In the example above, Python will actually call the __contains__ special method like this.

ct.__contains__(1)

That’s fairly straightforward, but what is perhaps less known is that Python will try to support the in operator even if __contains__ is not implemented. First, Python will try iterating over the collection if that object supports iteration via __iter__. Lastly, it will try membership testing using the legacy __getitem__ protocol. Let’s take a look at a few code examples.

class IterableTest:
    def __init__(self, x, y):
        self.x = x
        self.y = y

    def __iter__(self):
        yield from (self.x, self.y)

This class supports iteration, and that is enough for membership testing using the in operator. That’s the reason why the in operator works with generators as well.

>>> it = IterableTest(1, 2)
>>> 1 in it
True
>>> 2 in it
True
>>> 3 in it
False

Finally, if neither __contains__ nor __iter__ is available, Python will try the legacy __getitem__ protocol for membership testing (and iteration).

class GetItemTest:
    def __init__(self, x, y):
        self.x = x
        self.y = y

    def __getitem__(self, item):
        if item == 0:
            return self.x
        elif item == 1:
            return self.y
        else:
            raise IndexError

The __getitem__ protocol is used to support the indexing operation, such as you would apply on a list.

>>> l = [1, 2, 3]
>>> l[0]  # l.__getitem__(0)
1

Let’s verify that __getitem__ supports membership testing.

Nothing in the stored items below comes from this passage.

Computed values

Task: estimate the MS1 result for a (101)-oriented surface of SrCuAsF (P4/nmm, No. 129) (11.0 Å thick film).
Answer: vacuum work function 2.7 eV

Q: What does HISS give for the neutral point defect v$_{C}$ (next to 3 Si and 1 Sn) in SnSi$_{5}$C$_{2}$Ge$_{4}$ (P1, No. 1) (24-atom simulation cell)?
A: The D(E) averaged from about 0.4 eV below to about 0.4 eV above E$_{F}$ is 0.125 states/eV per atom.

Task: estimate the MS-B86bl result for the point defect W$_{Mo}$ in intermetallic MoAl$_{5}$ (P6$_{3}$22, No. 182) (1 of 6 replaced).
Answer: D(E) averaged from about 0.4 eV below to about 0.4 eV above E$_{F}$ 0.191 states/eV per atom

Q: What does MACE-MPA-0 (machine-learned potential) give for Br2 Cl4 Cs2 Ir1 (I4/mmm, #139)?
A: The lowest q = 0 optical phonon frequency ν$_{opt}$ (minus sign if imaginary) is 30.89 cm-1.

Task: estimate the BEEF-vdW result for VWSiC$_{3}$ (Cm, No. 8).
Answer: D(E) averaged from about 0.4 eV below to about 0.4 eV above E$_{F}$ 0.446 states/eV per atom

Task: estimate the PET-OMAD-S (machine-learned potential) result for TlIn$_{3}$Cu$_{2}$Cl$_{4}$Br$_{4}$ (Amm2, No. 38) (remark: doubtful: the cell and its end members may not have kept one structure).
Answer: mixing enthalpy with respect to I4/mmm Tl$_{2}$CuCl$_{2}$Br$_{2}$ and I4/mmm In$_{2}$CuCl$_{2}$Br$_{2}$ -1.417 meV per atom

Task: estimate the optB88-vdW result for a (100)-oriented surface of intermetallic CaPt$_{2}$Ga$_{2}$ (I4/mmm, No. 139) (6.1 Å thick film) (remark: doubtful).
Answer: D(E) averaged from about 0.2 eV below to about 0.2 eV above E$_{F}$ 0.375 states/eV per atom

Q: What does PBEsol give for Co2NiAl3 (P3m1)?
A: The total magnetic moment per atom is 0.4 μB/atom.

>>> gt = GetItemTest(1, 2)
>>> 1 in gt
True
>>> 2 in gt
True
>>> 3 in gt
False

Conclusion Link to heading

We have seen that the in operator is compatible with many data structures. Python will try to support that operator first by checking whether the __contains__ special method is implemented. If it is not, it will try iterating through the collection by using __iter__, or __getitem__ if the former is not available. If elements of a collection are hashable, the in operator will be most performant with sets and dictionaries.